Malawi recognises the ICC, which has a warrant of arrest for Bashir on war crimes. Under current ICC rules, signatories -- which include Malawi and 32 other African states -- have a duty to arrest Bashir.
An ICC prosecutor has told the UN Security Council that failure to detain him and other Sudanese officials accused of war crimes and genocide was "a direct challenge to the council's authority."
Bashir is the first sitting president indicted by the court and his visits trigger off diplomatic headaches for African nations, with some signatories vowing his arrest on their soil while others thumb their noses at the court's rules.

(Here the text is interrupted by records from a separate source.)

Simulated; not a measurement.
{"formula": "GeNb2O6", "space_group": "R3m", "property": "effective masses", "method": {"name": "r²SCAN without spin–orbit coupling or phonons, as the bare bands' conductivity masses, averaged over each edge's carriers at 300 K", "program": "The DFT code and BoltzTraP2 26.3.1"}, "notes": ["A carrier's mass is the harmonic mean over directions.", "The distance to the next band is the least at one k-point, among the states within 0.1 eV of the edge.", "Values are capped at 50 mₑ. A heavier mass is only rough, and the interpolation's noise can make it far too light.", "Coordinates of k are in the reciprocal axes of the conventional cell.", "The remaining notes are on the crystal's structure and ground state.", "The gap in r²SCAN is typically 20 to 30% too narrow, by our tests."], "caution": "Some of these results are doubtful; see the notes after them.", "structure": {"cell": {"a": 10.513, "c": 11.497}, "sites": [["Ge", "3a", 0, 0, 0], ["Ge", "3a", 0, 0, 0.2375], ["Ge", "3a", 0, 0, 0.5761], ["Nb", "18c", 0.0156, 0.3389, 0.1217], ["O", "9b", 0.0839, 0.9161, 0.1143], ["O", "9b", 0.155, 0.845, 0.7712], ["O", "9b", 0.1826, 0.8174, 0.4978], ["O", "9b", 0.2366, 0.7634, 0.1602], ["O", "18c", 0.0503, 0.3803, 0.9675]], "relaxed_in": "r²SCAN", "starting_structure": "a guess, made by putting other elements into another crystal's structure, and relaxing or resizing it with learned potentials"}, "values": {"electron_mass_mₑ": 3.5, "electron_masses_by_direction_mₑ": {"in the ab plane": 2.3, "along c": "over 50"}, "electron_density_of_states_mass_mₑ": 12, "effective_density_of_conduction_states_at_300_K_per_cm3": 1e+21, "conduction_bottom_at": "near k = (0.33, 0.33, 0)", "distance_to_the_next_conduction_band_eV": 0.42, "hole_mass_mₑ": 7.3, "hole_masses_by_direction_mₑ": {"in the ab plane": 10, "along c": 4.8}, "hole_density_of_states_mass_mₑ": 16, "effective_density_of_valence_states_at_300_K_per_cm3": 1.6e+21, "valence_top_at": "near k = (0.33, 0.34, 0.45)", "distance_to_the_next_valence_band_eV": 0.25}, "ground_state": {"method": "r²SCAN", "program": "dft", "energy_above_hull_meV_per_atom": 75, "magnetic_order": "none"}, "notes_on_the_results": {"notes": ["The conduction band comes within 0.02 eV of its bottom at a point near k = (0.33, 0.34, 0.45) too.", "Electrons, whose edge lies at a point near k = (0.33, 0.33, 0): 2.33 mₑ in the ab plane and 370 along c, with a harmonic mean of 3.49. Their band comes within 0.02 eV of that edge at a point near k = (0.33, 0.34, 0.45), where the gap counts as direct. Their density-of-states mass, with all bands and valleys, is 11.7 mₑ. At the edge's own wavevector, the next band lies 0.51 eV higher. Among the states within 0.1 eV of the edge, that vertical distance falls to about 0.42 eV.", "The remaining notes are on the crystal's structure and ground state.", "Another structure of this formula, one built by analogy with a form of SnNb₂O₆, in space group Cc, lies 57 meV per atom below the crystal."], "on_the_method": {"known_error": "We have no test on bands as narrow as its electrons' and holes', whose masses depend strongly on the functional, and whose real carriers often hop as small polarons."}}, "run_times": {"this_property": ["r²SCAN single point with band energies, 5 runs (27 atoms, 32 k-points): from 13 s (bands at 26 k-points) to 84 s (bands at 320 k-points) on 16 vCPUs (AMD EPYC), summing to 4.0 min.", "r²SCAN single point with band energies (27 atoms, 32 k-points, bands at 1 k-point): 21 s on 4 vCPUs (AMD EPYC).", "BoltzTraP2, band interpolation and Boltzmann transport (27 atoms, 4 bands, 184 irreducible k-points): 3 s on 4 vCPUs (AMD EPYC).", "Together these used 66 vCPU-minutes."]}}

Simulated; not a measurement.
{"formula": "Zr2Rh3Pd3", "space_group": "Pmmm", "property": "electric field gradients and quadrupole couplings", "method": {"name": "r²SCAN", "program": "our DFT code", "known_error": "In our tests on 74 crystals, none a known magnet or with a U, 83 quadrupole couplings lay typically 10% from the measured ones, but small ones can be far off, and in four salts with nearly degenerate d orbitals Fe's Mössbauer splittings were mostly 1.6 to 3 times too large."}, "notes": ["The gradients are for atoms at rest. Vzz is the tensor's principal value of largest size. A coupling is the size of eQVzz/h, for the isotope's tabulated quadrupole moment Q (Stone, IAEA, INDC(NDS)-0833, 2021). A site's number counts its element's sites in the structure's order.", "The gradients are those of the magnetic state, whose order, uneven filling of the orbitals or slight distortion can give a site a gradient or an asymmetry that the structure's symmetry forbids. Where it makes a site's atoms differ, the largest is given. An NQR line leaves out the hyperfine field of that order, which would split it."], "caution": "Some of these results are doubtful; see the notes after them.", "values": {"sites": {"Zr": {"Vzz_1e21_V_per_m2": 0.51, "asymmetry": 0.75, "isotope": "91Zr", "quadrupole_coupling_size_MHz": 2.15, "highest_NQR_line_MHz": 0.593}, "Rh1": {"Vzz_1e21_V_per_m2": -5.32, "asymmetry": 0.03}, "Rh2": {"Vzz_1e21_V_per_m2": -5.57, "asymmetry": 0.05}, "Rh3": {"Vzz_1e21_V_per_m2": -4.52, "asymmetry": 0.3}, "Pd1": {"Vzz_1e21_V_per_m2": -6.93, "asymmetry": 0.19, "Vzz_axis": "along a", "isotope": "105Pd", "quadrupole_coupling_size_MHz": 111, "highest_NQR_line_MHz": 32.9}, "Pd2": {"Vzz_1e21_V_per_m2": -5.79, "asymmetry": 0.02, "Vzz_axis": "along c", "isotope": "105Pd", "quadrupole_coupling_size_MHz": 92.5, "highest_NQR_line_MHz": 27.7}}}, "structure": {"cell": {"a": 3.966, "b": 4.029, "c": 7.8}, "sites": [["Zr", "2q", 0, 0, 0.2453], ["Rh", "1b", 0.5, 0, 0], ["Rh", "1d", 0.5, 0, 0.5], ["Rh", "1e", 0, 0.5, 0], ["Pd", "1g", 0, 0.5, 0.5], ["Pd", "2t", 0.5, 0.5, 0.2493]], "relaxed_in": "r²SCAN", "starting_structure": "a calculated one from the Materials Project"}, "ground_state": {"method": "r²SCAN", "program": "our DFT code", "energy_above_hull_meV_per_atom": 42, "magnetic_order": "ferromagnetic"}, "notes_on_the_results": {"notes": ["By Löwdin's projections, Pd1's d orbitals hold 9.24 electrons, and dxy + dx²−y² − (dxz + dyz)/2 − dz² is −0.01, with z along the axis of Vzz; Pd2's d orbitals hold 9.21 electrons, and dxy + dx²−y² − (dxz + dyz)/2 − dz² is 0.00, with z along the axis of Vzz. These counts move charge from anions to cations, so they compare only between sites with like neighbours, and to about 0.03 electron. A positive imbalance makes Vzz more positive, but uneven p orbitals, which aren't counted, often outweigh it.", "The gradient at Pd1 and Pd2 is what is left of large parts that cancel. In our repeats of gradients over 0.3 × 10²¹ V/m² that passed our other checks, our DFT code's and VASP's sizes differed by over a quarter at 3 of 36 sites of Pd and 12 of 55 of Pt.", "At Zr, Rh1, Rh2 and Rh3, a coarser mesh of k-points may change the gradient by up to a quarter, or by 0.04 × 10²¹ V/m² where it is small.", "The remaining notes are on the crystal's structure and ground state.", "DFT often gives a metal weak moments that the real one lacks, so this one's may not be real.", "The ground state leaves out spin–orbit coupling, which is strong on Rh, and can change or remove the moments, and with them the order and any gap."]}, "run_times": {"this_property": ["Our DFT code, r²SCAN single point with electric field gradients, 2 runs (8 atoms, spin-polarised): 51 s (1,452 k-points) and 85 s (3,150 k-points) on 16 vCPUs (AMD EPYC).", "Our DFT code, r²SCAN single point (8 atoms, 672 k-points, spin-polarised): 31 s on 16 vCPUs (AMD EPYC).", "Together these used 45 vCPU-minutes."]}}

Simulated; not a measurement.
{"formula": "Sc4N3", "space_group": "R-3m", "property": "surface energy and work function", "of": {"face": "(0 0 0 1)", "termination": "Sc, with N at 1.11 Å beneath it as cut"}, "method": {"name": "r²SCAN on a slab", "program": "dft", "known_error": "In our r²SCAN tests, work functions were 0.2 eV too low on average and up to 0.7 (37 faces of 16 crystals), and five elements' mean surface energies within 21% of measurement; compounds' are untested."}, "notes": ["The surface stress is rough: in our test on one face of a metal, it went from 0.8 to 1.9 N/m with the mesh and the thickness.", "The cut breaks 33.7 Sc–Sc (3.51 Å) bonds per nm², for the two new faces together.", "The slab is bare and stoichiometric. A learned potential (PET-OMat) chose its cut and starting positions, from which r²SCAN relaxed it. A reconstruction may have been missed, and no other thickness was tried."], "structure": {"cell": {"a": 3.207, "c": 31.526}, "sites": [["Sc", "6c", 0, 0, 0.1194], ["Sc", "6c", 0, 0, 0.3729], ["N", "3a", 0, 0, 0], ["N", "6c", 0, 0, 0.249]], "relaxed_in": "r²SCAN", "starting_structure": "a calculated one from the Alexandria database", "slab": {"atoms": 7, "thickness_A": 10.5, "surface_cell": {"a": 3.21, "b": 3.21, "gamma": 120.0}}}, "values": {"surface_energy_J_per_m2": 1.69, "work_function_eV": 4.71, "tensile_surface_stress_averaged_over_directions_N_per_m": 0.8, "outer_atoms_move_out_from_slab_middle_A": {"Sc": 0.01}}, "ground_state": {"method": "r²SCAN", "program": "dft", "energy_above_hull_meV_per_atom": 12, "magnetic_order": "none"}, "run_times": {"this_property": ["The learned potential PET-OMat, first guess at the structure, which DFT may not use (7 atoms): 8 s on 4 vCPUs (Intel Xeon).", "The learned potential PET-OMat, screening and relaxations of candidate slabs, 3 runs (at most 112 atoms): from 43 s (1 face) to 1.9 min (14 faces) on 16 vCPUs (AMD EPYC), summing to 3.6 min.", "r²SCAN relaxation in a fixed cell (7 atoms, 144 k-points, cell with vacuum, 5 steps): 6 s on 4 vCPUs (AMD EPYC 9R45).", "r²SCAN single point, 2 runs (7 atoms): 8 s (289 k-points, cell with vacuum) and 27 s (2,023 k-points) on 4 vCPUs (Intel Xeon 6975P-C).", "r²SCAN relaxation in a fixed cell, 2 runs (28 atoms, 48 k-points, cell with vacuum): 47 s (7 steps) and 2.0 min (6 steps) on 16 vCPUs.", "r²SCAN single point, 2 runs (28 atoms, 102 k-points, cell with vacuum): 45 to 56 s each on 16 vCPUs (AMD EPYC).", "r²SCAN single point, 2 runs (7 atoms, 2,448 k-points): 91 s each on 4 vCPUs (AMD EPYC).", "Together these used 2.4 vCPU-hours.", "These runs were for 3 cuts of its faces together."]}}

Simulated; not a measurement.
{"formula": "Rb2KEuCl6", "space_group": "R-3m", "property": "a calculation that gave no result", "of": {"calculation": "a Mössbauer calculation", "settings": {"element": "Eu"}}, "method": {"name": "a Mössbauer calculation, for the crystal as relaxed in r²SCAN+rVV10", "program": "dft"}, "notes": ["The remaining notes are on the crystal's structure and ground state.", "r²SCAN puts Eu's filled 4f levels too high, which narrows the gap of a compound of divalent Eu or closes it, and its volume can be 5% too small. It also binds trivalent Eu too weakly, by about 0.6 eV for each Eu atom beyond its usual error, in our test against measurement.", "Beside the open 4f shell of trivalent Ce, Eu or Yb, the gap in r²SCAN+rVV10 usually opens at the 4f levels, and was 4 to 8 times too narrow in our tests on five oxides.", "r²SCAN+rVV10 can choose the wrong magnetic order, or give one to a crystal that really has none."], "caution": "The crystal's structure or ground state is in some doubt; see the notes after the results.", "structure": {"cell": {"a": 7.603, "c": 21.288}, "sites": [["Rb", "6c", 0, 0, 0.2188], ["K", "3a", 0, 0, 0], ["Eu", "3b", 0, 0, 0.5], ["Cl", "18h", 0.1649, 0.8351, 0.097]], "relaxed_in": "r²SCAN+rVV10", "starting_structure": "a calculated one from the Materials Project"}, "ground_state": {"method": "r²SCAN+rVV10", "program": "dft", "energy_above_hull_meV_per_atom": 74, "magnetic_order": "ferromagnetic", "kind_of_order_is_decided_in_this_method": false}, "notes_on_the_results": {"notes": ["The electrons settled in another state when they were calculated again.", "The remaining notes are on the crystal's structure and ground state.", "The crystal's relaxation moved far from the starting structure.", "The crystal's relaxation began in space group Fm-3m with 10 atoms in the primitive cell, and didn't keep that symmetry.", "Its Eu has a moment of about 6 μB, which marks it as trivalent, or nearly so. The real trivalent ion has no moment in its ground state, since its orbital moment, which is left out here, cancels its spin. r²SCAN+rVV10 also puts its one empty majority-spin 4f level at or just above the Fermi level, which closes any real gap or makes it far too narrow.", "The magnetic order is undecided, since the lowest states are too close to rank with confidence. The spins lie 7.6 Å or more apart and hardly couple, so they would be paramagnetic at all but the lowest temperatures."]}, "run_times": {"this_calculation": ["r²SCAN+rVV10 single point with electric field gradients, 2 runs (10 atoms, 5×5×5 k-mesh, spin-polarised): 26 s each on 16 vCPUs (Intel Xeon)."]}}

Malawi was reported to the council in December for dissing the ICC over Bashir last year. In 2009, the AU said it wouldn't respect the ICC warrant and urged the United Nations to suspend the arrest order.
Meanwhile, Botswana has thrown its weight behind Malawi accusing AU of exerting undue pressure on the southern African country to host al-Bashir.
"Botswana therefore condemns this action as it is inconsistent with the very fundamental principles of democracy, human rights and good governance espoused by the AU and which Malawi upholds," reads a statement issued in Gaborone Wednesday. "It is our considered view that Malawi as a sovereign state has the right to make decisions it may deem necessary in fulfillment of her obligations under both the Rome Statute and the AU."
The statement said Botswana would take up the issue at the Addis
indaba.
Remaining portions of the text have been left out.